Do you find yourself distressed because you don’t seem to have time for things you consider important? It seems like such a backwards situation. After all, how can you lack time for something you hold in such high regard? The answer, oftentimes, involves a paradox. We hold these things in high regard, which means that they take up significant portions of our time. With the practicalities of work and family, along with other routine aspects of our lives, we have to make sacrifices. It is with these important and time-consuming activities that we can make the most impacting cuts. And so we end up removing the things we care about the most.
Obviously this is a backwards way of doing things, but it’s also a common way of doing things. But we don’t have to continue down this shallow path. As with all matters in our lives, we have a say in how we spend our time. That means we have two options when it comes to these important activities that we’ve neglected.
1) We can continue as-is and admit that what we thought was important to us really wasn’t.
2) We can make time for it.
To use a personal example: reading is an important aspect of my life. My father tried to instill a love of reading in me at a young age, but, being the rebellious type, I actively pushed reading, and him, away from me. Upon reflection, that might have been the most damaging choice I’ve ever made. It is through reading that we can learn about experiences outside of our own. The fewer things that are outside our experience, the more prepared we can be to act and react.
After college I made a commitment to read. But, like so many other life aspects, I made it a goal. I’ll read 50 books this year. No, that’s too unambitious. I’ll read 100 books! That’s not real motivation, though. That’s just an artificial goal, since it has no practical end. Why do I want to read? Once I answer that, I can proceed with a purpose.
For an example, I’ll turn to Ryan Holiday, a young man I admire greatly. He has written his own script in life, and judging by his accomplishments at such a young age things are working out. Throughout his life he has read extensively, and that has helped him stand out from the crowd. He’s no speed reader or anything. Rather, he reads a lot because he considers it his highest priority. Yet he doesn’t set some arbitrary number of books as a goal, nor does he schedule time every day to read. From a comment he left on his site:
I think if you get in the business of scheduling your reading time, you miss the point. If you make it a priority – one of your highest priorities – you will find the time to get enough of it done. You’ll pick up a book because you want to, rather than because from 9-10am, you HAVE to. It doesn’t matter how much time I commit to reading on a daily basis. Sometimes it’s a lot, sometimes only a little. What if I was stuck somewhere and didn’t have a book on me? It doesn’t mean I can’t be thinking of something I read recently (still part of the reading process). As Marcus writes, “with no books to read, I subsist on the logos.” What matters is that at the end of the day, I read enough to keep me challenged and introspective.

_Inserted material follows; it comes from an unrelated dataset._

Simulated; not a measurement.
{"formula": "CsK2InO3", "space_group": "C2/m", "property": "orbital make-up of the electronic states", "method": {"name": "r²SCAN, with Löwdin's projections of the states", "program": "our DFT code", "known_error": "In our tests on 61 crystals, our DFT code and VASP agreed within 0.05 eV on a centre and 1 point on a share nine times in ten, but another choice of orbitals often changes a share by 10 to 60% of itself, and typically moves a centre by 0.1 eV, or by 0.3 for an early metal's d and 0.7 for a metal's p."}, "notes": ["Our DFT code projects the states on free atoms' orbitals, made orthogonal by Löwdin's method, and our own script averages over energy, so counts and shares are approximate.", "A shell's centre is the mean energy of the middle 80% of its filled states, over all its element's atoms, and its marks are the means around their 10% and 90% points. Its count includes its share of the bonds, so a formally empty shell has one too.", "What a shell has below the lowest energy that is counted, as in the 2s bands of N, O and F, is left out, so its count can be short.", "Energies are from the valence-band top, and states are counted down to −12 eV, or −17 for Cs 5p, K 3p and In 5s. A shell may have gaps between its marks, so its centre is a mean and needn't be a level. Weight in a distant band can pull a mark far out, and the centre too.", "The shares of the highest filled and the lowest empty state are means over any states that are degenerate with them. Those within 0.3 eV can differ, since a flatter band nearby can outweigh that state.", "The empty d shell of Cs isn't projected on, so the other atoms' shares take in part of that weight.", "These states are calculated without spin–orbit coupling, which would split Cs 5p and In 5p.", "The remaining notes are on the crystal's structure and ground state.", "The gap in r²SCAN is typically 20 to 30% too narrow, by our tests."], "caution": "Some of these results are doubtful; see the notes after them.", "structure": {"cell": {"a": 7.341, "b": 12.133, "c": 6.945, "beta": 99.05}, "sites": [["Cs", "4g", 0, 0.1907, 0], ["K", "4h", 0, 0.2514, 0.5], ["K", "4i", 0.3763, 0, 0.1527], ["In", "4i", 0.1878, 0, 0.6346], ["O", "4i", 0.0953, 0, 0.3296], ["O", "8j", 0.1774, 0.3624, 0.2515]], "relaxed_in": "r²SCAN", "starting_structure": "a calculated one, made by putting other elements into a structure from the Materials Project or the Crystallography Open Database and relaxing it with the learned potential PET-OMat"}, "values": {"filled_shells": {"Cs 5p": {"electrons_per_atom": 5.9, "centre_eV": -7.34, "lower_mark_eV": -7.7, "upper_mark_eV": -6.9}, "K 3p": {"electrons_per_atom": 6.0, "centre_eV": -12.75, "lower_mark_eV": -13.1, "upper_mark_eV": -12.4}, "In 5s": {"electrons_per_atom": 0.7, "centre_eV": -4.16, "lower_mark_eV": -12.8, "upper_mark_eV": -3.0}, "In 5p": {"electrons_per_atom": 0.9, "centre_eV": -1.68, "lower_mark_eV": -4.3, "upper_mark_eV": -0.8}, "O 2p": {"electrons_per_atom": 5.2, "centre_eV": -0.76, "lower_mark_eV": -2.7, "upper_mark_eV": -0.1}}, "shares_within_0.3_eV_of_the_valence_band_top_percent": {"O 2p": 94, "the rest": 6}, "shares_within_0.3_eV_of_the_conduction_band_bottom_percent": {"O 2p": 16, "In 5s": 9, "In 5p": 1, "the rest": 74}, "shares_of_the_highest_filled_state_percent": {"O 2p": 95, "the rest": 5}, "shares_of_the_lowest_empty_state_percent": {"O 2p": 13, "In 5s": 8, "In 5p": 1, "the rest": 79}}, "ground_state": {"method": "r²SCAN", "program": "our DFT code", "energy_above_hull_meV_per_atom": 25, "magnetic_order": "none"}, "notes_on_the_results": {"notes": ["The highest energy at which Cs 5p holds most of the states is −6.94 eV, and the next band begins 3.05 eV above that. The highest energy at which K 3p holds most of the states is −12.59 eV, with no empty range between that and the next filled states.", "The rest of the states lies in shells that aren't named, such as most elements' outer s, or in no orbital, as between the atoms. At the conduction-band bottom it is so large that the named shells are a poor description. Most metals' empty p shells aren't projected on, so their neighbours' counts and shares take in part of that weight."]}, "run_times": {"this_property": ["Our DFT code, r²SCAN single point with density of states (14 atoms, 4×4×4 k-mesh, 648-point k-mesh for the density of states): 17 s on 16 vCPUs (AMD EPYC)."]}}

I’ve always said that reading is a high priority, but this has rarely manifested in my daily doings. That’s when I realized that I had no motivation to make reading my highest priority. And so I changed up the formula. Instead of reading because it’s what I’m supposed to do, or reading because I think it will make me smarter in an abstract term, I think about why I want to read a specific book. It has changed my motivation greatly.
Why did I read Saul Alinsky’s Rules for Radicals? Because I’d seen it referenced in Robert Greene’s The 33 Strategies of War and I thought that his Alinsky reference hit on something important. I wanted to learn about Alinsky’s strategies and tactics in greater detail, because I thought I could apply them to my own life. And so I attacked his book with fervor. Now I’m reading the book Never Lose Again, because I’m a poor negotiator and feel I can improve my skill by actively learning and thinking about it. There is no overarching “I must read because reading will make me smarter” thought behind it. Each book has a specific purpose. And it’s with that purpose in mind that I attack each book.
I hope this provides an analogy for the aspect of life you consider important. If it is truly important, you’ll understand at base level why it is important. Once you understand it at that base level, you can then act. In fact, if it is truly important to you, you’ll have no choice but to act. You’ll see so clearly why this is important to you that you’ll kick yourself for not realizing it previously. We always have the opportunity to take back what’s important to us.